What a legend to have as your great uncle!
Doubt
Peter Norman's 200m time of 20.06seconds at the 1968 Mexico Games is still the fastest ran by an Australian. In the 50 years since, with better training, billions thrown into athletics development and better nutritional knowledge, his time is still the fastest time ran by an Aussie (and also Oceanic) athlete over 200m...
50 years, not bettered by any Aussie: Let that sink in.
Not only that, it was done at high altitude.
@@Elitist20less air resistance
Me watching this "yeah, Australia was probably pretty racist back in the 1960's, but that's forever ago"
Julian: "... and wasn't invited to attend the 2000 Sydney games"
Me: 😨
Don't forget we still have people living who endured the stolen generation
yeah it's still ongoing. from our continued appaling treatment towards the indigenous, to high indigenous death rates in custody, to our frequent violations of international rights treaties and norms on asylum seekers and refugees. we have a lot to be ashamed of, unfortunately.
we seem to want to forget that we lock children in cages.

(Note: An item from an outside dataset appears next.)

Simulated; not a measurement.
{"series": "dissociative adsorption, as the site changes (reaction: AsH₂C(CH₃)₃(g) → AsHC(CH₃)₃* + H*; crystal: Si; face: (001)-2×1; cover of the other sites: none; site's atoms: Si and Ge)", "what_changes": "the site", "about": "These values are gathered from the members' own records, and the series may have further members that aren't given here. A pair of members is compared in the methods that have both. The methods disagree on it if two put it in opposite orders, each by more than any stated margin, and it's otherwise too close to tell if one is within that margin. Signs are counted likewise. A percentage is null where the mean size is within the margin. Agreement between methods doesn't show that they're right.", "quantities": [{"quantity": "the barrier from the lowest earlier minimum on the surface to the saddle, in eV", "methods_and_checks": ["Plane-wave PAW DFT on slabs in the DFT code, with no zero-point terms. A learned potential proposed the structures, r²SCAN+rVV10 converged them, and any other method is a single point on those. This sort of step missed our check against measurements. Against 5 measured activation energies of hydrides' and HCl's sticking on Si(001) and Ge(001), with zero-point terms added and the lowest of our mechanisms for each, r²SCAN+rVV10 was off by 0.35 eV on average (132% of their mean size), and too low in each. On the same structures the error was 0.32 eV (121%) in HSE06-D3(BJ), 0.25 eV (94%) in rev-vdW-DF2, 0.24 eV (88%) in RPBE. Of 4 differences over 0.3 eV between those cases, r²SCAN+rVV10 had the right sign in 4, and was off by 0.14 eV (30%) on average. An apparent activation energy of sticking is only a rough measure of the saddle's energy from the gas. RPBE has no dispersion term, so can put a state that dispersion binds, as it does a large adsorbed molecule, far too high. The methods' agreement is therefore also counted without it."], "members": [{"member": "at neighbouring atoms of two dimers in one row (bare Si and bare Ge)", "note": "Its own record lists a doubt.", "r²SCAN+rVV10": 0.43, "HSE06-D3(BJ)": 0.57, "rev-vdW-DF2": 0.44, "RPBE": 0.44}, {"member": "at the two atoms of one dimer (bare Si and bare Ge)", "r²SCAN+rVV10": 0.7, "HSE06-D3(BJ)": 0.84, "rev-vdW-DF2": 0.7, "RPBE": 0.68}], "agreement": {"margin": 0.03, "all methods but RPBE": {"on_each_member's_sign": {"agree": 2, "disagree": 0}, "on_each_pair's_order": {"agree": 1, "disagree": 0}}, "all methods": {"on_each_member's_sign": {"agree": 2, "disagree": 0}, "on_each_pair's_order": {"agree": 1, "disagree": 0}}, "HSE06-D3(BJ) against r²SCAN+rVV10": {"on_each_member's_sign": {"agree": 2, "disagree": 0}, "on_each_pair's_order": {"agree": 1, "disagree": 0}, "mean_difference": 0.14, "mean_absolute_difference_as_percent_of_the_mean_size": 24.8, "mean_absolute_difference_in_changes_between_members_as_percent_of_their_mean_size": 0.0}, "rev-vdW-DF2 against r²SCAN+rVV10": {"on_each_member's_sign": {"agree": 2, "disagree": 0}, "on_each_pair's_order": {"agree": 1, "disagree": 0}, "mean_difference": 0.005, "mean_absolute_difference_as_percent_of_the_mean_size": 0.9, "mean_absolute_difference_in_changes_between_members_as_percent_of_their_mean_size": 3.7}, "RPBE against r²SCAN+rVV10": {"on_each_member's_sign": {"agree": 2, "disagree": 0}, "on_each_pair's_order": {"agree": 1, "disagree": 0}, "mean_difference": -0.005, "mean_absolute_difference_as_percent_of_the_mean_size": 2.7, "mean_absolute_difference_in_changes_between_members_as_percent_of_their_mean_size": 11.1}}}, {"quantity": "the largest rise on the whole way from the reactants to the products, any desorption included, in eV", "methods_and_checks": ["Plane-wave PAW DFT on slabs in the DFT code, with no zero-point terms. A learned potential proposed the structures, r²SCAN+rVV10 converged them, and any other method is a single point on those. This sort of step missed our check against measurements. Against 5 measured activation energies of hydrides' and HCl's sticking on Si(001) and Ge(001), with zero-point terms added and the lowest of our mechanisms for each, r²SCAN+rVV10 was off by 0.35 eV on average (132% of their mean size), and too low in each. On the same structures the error was 0.32 eV (121%) in HSE06-D3(BJ), 0.25 eV (94%) in rev-vdW-DF2, 0.24 eV (88%) in RPBE. Of 4 differences over 0.3 eV between those cases, r²SCAN+rVV10 had the right sign in 4, and was off by 0.14 eV (30%) on average. An apparent activation energy of sticking is only a rough measure of the saddle's energy from the gas. RPBE has no dispersion term, so can put a state that dispersion binds, as it does a large adsorbed molecule, far too high. The methods' agreement is therefore also counted without it."], "members": [{"member": "at neighbouring atoms of two dimers in one row (bare Si and bare Ge)", "note": "Its own record lists a doubt.", "r²SCAN+rVV10": 0.43, "HSE06-D3(BJ)": 0.57, "rev-vdW-DF2": 0.44, "RPBE": 0.44}, {"member": "at the two atoms of one dimer (bare Si and bare Ge)", "r²SCAN+rVV10": 0.7, "HSE06-D3(BJ)": 0.84, "rev-vdW-DF2": 0.7, "RPBE": 0.68}], "agreement": {"margin": 0.03, "all methods but RPBE": {"on_each_member's_sign": {"agree": 2, "disagree": 0}, "on_each_pair's_order": {"agree": 1, "disagree": 0}}, "all methods": {"on_each_member's_sign": {"agree": 2, "disagree": 0}, "on_each_pair's_order": {"agree": 1, "disagree": 0}}, "HSE06-D3(BJ) against r²SCAN+rVV10": {"on_each_member's_sign": {"agree": 2, "disagree": 0}, "on_each_pair's_order": {"agree": 1, "disagree": 0}, "mean_difference": 0.14, "mean_absolute_difference_as_percent_of_the_mean_size": 24.8, "mean_absolute_difference_in_changes_between_members_as_percent_of_their_mean_size": 0.0}, "rev-vdW-DF2 against r²SCAN+rVV10": {"on_each_member's_sign": {"agree": 2, "disagree": 0}, "on_each_pair's_order": {"agree": 1, "disagree": 0}, "mean_difference": 0.005, "mean_absolute_difference_as_percent_of_the_mean_size": 0.9, "mean_absolute_difference_in_changes_between_members_as_percent_of_their_mean_size": 3.7}, "RPBE against r²SCAN+rVV10": {"on_each_member's_sign": {"agree": 2, "disagree": 0}, "on_each_pair's_order": {"agree": 1, "disagree": 0}, "mean_difference": -0.005, "mean_absolute_difference_as_percent_of_the_mean_size": 2.7, "mean_absolute_difference_in_changes_between_members_as_percent_of_their_mean_size": 11.1}}}, {"quantity": "the saddle's energy from the gas, in eV", "methods_and_checks": ["Plane-wave PAW DFT on slabs in the DFT code, with no zero-point terms. A learned potential proposed the structures, r²SCAN+rVV10 converged them, and any other method is a single point on those. This sort of step missed our check against measurements. Against 5 measured activation energies of hydrides' and HCl's sticking on Si(001) and Ge(001), with zero-point terms added and the lowest of our mechanisms for each, r²SCAN+rVV10 was off by 0.35 eV on average (132% of their mean size), and too low in each. On the same structures the error was 0.32 eV (121%) in HSE06-D3(BJ), 0.25 eV (94%) in rev-vdW-DF2, 0.24 eV (88%) in RPBE. Of 4 differences over 0.3 eV between those cases, r²SCAN+rVV10 had the right sign in 4, and was off by 0.14 eV (30%) on average. An apparent activation energy of sticking is only a rough measure of the saddle's energy from the gas. RPBE has no dispersion term, so can put a state that dispersion binds, as it does a large adsorbed molecule, far too high. The methods' agreement is therefore also counted without it."], "members": [{"member": "at neighbouring atoms of two dimers in one row (bare Si and bare Ge)", "note": "Its own record lists a doubt.", "r²SCAN+rVV10": -1.03, "HSE06-D3(BJ)": -1.14, "rev-vdW-DF2": -0.83, "RPBE": -0.08}, {"member": "at the two atoms of one dimer (bare Si and bare Ge)", "r²SCAN+rVV10": -0.87, "HSE06-D3(BJ)": -0.97, "rev-vdW-DF2": -0.67, "RPBE": 0.07}], "agreement": {"margin": 0.03, "all methods but RPBE": {"on_each_member's_sign": {"agree": 2, "disagree": 0}, "on_each_pair's_order": {"agree": 1, "disagree": 0}}, "all methods": {"on_each_member's_sign": {"agree": 1, "disagree": 1}, "on_each_pair's_order": {"agree": 1, "disagree": 0}}, "HSE06-D3(BJ) against r²SCAN+rVV10": {"on_each_member's_sign": {"agree": 2, "disagree": 0}, "on_each_pair's_order": {"agree": 1, "disagree": 0}, "mean_difference": -0.105, "mean_absolute_difference_as_percent_of_the_mean_size": 11.1, "mean_absolute_difference_in_changes_between_members_as_percent_of_their_mean_size": 6.2}, "rev-vdW-DF2 against r²SCAN+rVV10": {"on_each_member's_sign": {"agree": 2, "disagree": 0}, "on_each_pair's_order": {"agree": 1, "disagree": 0}, "mean_difference": 0.2, "mean_absolute_difference_as_percent_of_the_mean_size": 21.1, "mean_absolute_difference_in_changes_between_members_as_percent_of_their_mean_size": 0.0}, "RPBE against r²SCAN+rVV10": {"on_each_member's_sign": {"agree": 1, "disagree": 1}, "on_each_pair's_order": {"agree": 1, "disagree": 0}, "mean_difference": 0.945, "mean_absolute_difference_as_percent_of_the_mean_size": 99.5, "mean_absolute_difference_in_changes_between_members_as_percent_of_their_mean_size": 6.3}}}, {"quantity": "the adsorption energy, in eV", "methods_and_checks": ["Plane-wave PAW DFT on slabs in the DFT code, with no zero-point terms. A learned potential proposed the structures, r²SCAN+rVV10 converged them, and any other method is a single point on those. This sort of step missed our check against measurements. Against 5 measured activation energies of hydrides' and HCl's sticking on Si(001) and Ge(001), with zero-point terms added and the lowest of our mechanisms for each, r²SCAN+rVV10 was off by 0.35 eV on average (132% of their mean size), and too low in each. On the same structures the error was 0.32 eV (121%) in HSE06-D3(BJ), 0.25 eV (94%) in rev-vdW-DF2, 0.24 eV (88%) in RPBE. Of 4 differences over 0.3 eV between those cases, r²SCAN+rVV10 had the right sign in 4, and was off by 0.14 eV (30%) on average. An apparent activation energy of sticking is only a rough measure of the saddle's energy from the gas. RPBE has no dispersion term, so can put a state that dispersion binds, as it does a large adsorbed molecule, far too high. The methods' agreement is therefore also counted without it."], "members": [{"member": "at neighbouring atoms of two dimers in one row (bare Si and bare Ge)", "note": "Its own record lists a doubt.", "r²SCAN+rVV10": -1.47, "HSE06-D3(BJ)": -1.72, "rev-vdW-DF2": -1.27, "RPBE": -0.52}, {"member": "at the two atoms of one dimer (bare Si and bare Ge)", "r²SCAN+rVV10": -1.57, "HSE06-D3(BJ)": -1.81, "rev-vdW-DF2": -1.37, "RPBE": -0.61}], "agreement": {"margin": 0.03, "all methods but RPBE": {"on_each_member's_sign": {"agree": 2, "disagree": 0}, "on_each_pair's_order": {"agree": 1, "disagree": 0}}, "all methods": {"on_each_member's_sign": {"agree": 2, "disagree": 0}, "on_each_pair's_order": {"agree": 1, "disagree": 0}}, "HSE06-D3(BJ) against r²SCAN+rVV10": {"on_each_member's_sign": {"agree": 2, "disagree": 0}, "on_each_pair's_order": {"agree": 1, "disagree": 0}, "mean_difference": -0.245, "mean_absolute_difference_as_percent_of_the_mean_size": 16.1, "mean_absolute_difference_in_changes_between_members_as_percent_of_their_mean_size": 10.0}, "rev-vdW-DF2 against r²SCAN+rVV10": {"on_each_member's_sign": {"agree": 2, "disagree": 0}, "on_each_pair's_order": {"agree": 1, "disagree": 0}, "mean_difference": 0.2, "mean_absolute_difference_as_percent_of_the_mean_size": 13.2, "mean_absolute_difference_in_changes_between_members_as_percent_of_their_mean_size": 0.0}, "RPBE against r²SCAN+rVV10": {"on_each_member's_sign": {"agree": 2, "disagree": 0}, "on_each_pair's_order": {"agree": 1, "disagree": 0}, "mean_difference": 0.955, "mean_absolute_difference_as_percent_of_the_mean_size": 62.8, "mean_absolute_difference_in_changes_between_members_as_percent_of_their_mean_size": 10.0}}}, {"quantity": "the reaction energy, in eV", "methods_and_checks": ["Plane-wave PAW DFT on slabs in the DFT code, with no zero-point terms. A learned potential proposed the structures, r²SCAN+rVV10 converged them, and any other method is a single point on those. This sort of step missed our check against measurements. Against 5 measured activation energies of hydrides' and HCl's sticking on Si(001) and Ge(001), with zero-point terms added and the lowest of our mechanisms for each, r²SCAN+rVV10 was off by 0.35 eV on average (132% of their mean size), and too low in each. On the same structures the error was 0.32 eV (121%) in HSE06-D3(BJ), 0.25 eV (94%) in rev-vdW-DF2, 0.24 eV (88%) in RPBE. Of 4 differences over 0.3 eV between those cases, r²SCAN+rVV10 had the right sign in 4, and was off by 0.14 eV (30%) on average. An apparent activation energy of sticking is only a rough measure of the saddle's energy from the gas. RPBE has no dispersion term, so can put a state that dispersion binds, as it does a large adsorbed molecule, far too high. The methods' agreement is therefore also counted without it."], "members": [{"member": "at neighbouring atoms of two dimers in one row (bare Si and bare Ge)", "note": "Its own record lists a doubt.", "r²SCAN+rVV10": -2.03, "HSE06-D3(BJ)": -2.13, "rev-vdW-DF2": -1.54, "RPBE": -0.76}, {"member": "at the two atoms of one dimer (bare Si and bare Ge)", "r²SCAN+rVV10": -2.18, "HSE06-D3(BJ)": -2.32, "rev-vdW-DF2": -1.87, "RPBE": -0.99}], "agreement": {"margin": 0.03, "all methods but RPBE": {"on_each_member's_sign": {"agree": 2, "disagree": 0}, "on_each_pair's_order": {"agree": 1, "disagree": 0}}, "all methods": {"on_each_member's_sign": {"agree": 2, "disagree": 0}, "on_each_pair's_order": {"agree": 1, "disagree": 0}}, "HSE06-D3(BJ) against r²SCAN+rVV10": {"on_each_member's_sign": {"agree": 2, "disagree": 0}, "on_each_pair's_order": {"agree": 1, "disagree": 0}, "mean_difference": -0.12, "mean_absolute_difference_as_percent_of_the_mean_size": 5.7, "mean_absolute_difference_in_changes_between_members_as_percent_of_their_mean_size": 26.7}, "rev-vdW-DF2 against r²SCAN+rVV10": {"on_each_member's_sign": {"agree": 2, "disagree": 0}, "on_each_pair's_order": {"agree": 1, "disagree": 0}, "mean_difference": 0.4, "mean_absolute_difference_as_percent_of_the_mean_size": 19.0, "mean_absolute_difference_in_changes_between_members_as_percent_of_their_mean_size": 120.0}, "RPBE against r²SCAN+rVV10": {"on_each_member's_sign": {"agree": 2, "disagree": 0}, "on_each_pair's_order": {"agree": 1, "disagree": 0}, "mean_difference": 1.23, "mean_absolute_difference_as_percent_of_the_mean_size": 58.4, "mean_absolute_difference_in_changes_between_members_as_percent_of_their_mean_size": 53.3}}}]}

He was invited by the Americans
It's 2021 and Australia is incredibly racist. It'll be 2 years since I arrived here next week and despite having some great progressive people/politicians, there's a huge racism problem.
Top bloke, great athlete. 👍
A very dignified presentation Julian. ⭐ Thankyou.
Thanks, mate.
When I studied this incident in my 9th grade, I was curious to know what happened to Peter when he returned to his home country. Keep Making such video 👍
Thanks for this Julian, I had no idea we honored the man.
It's truly amazing and absolutely so sad how we treat our heroes in life and death. We often make the mistake of honoring them in death and not in life.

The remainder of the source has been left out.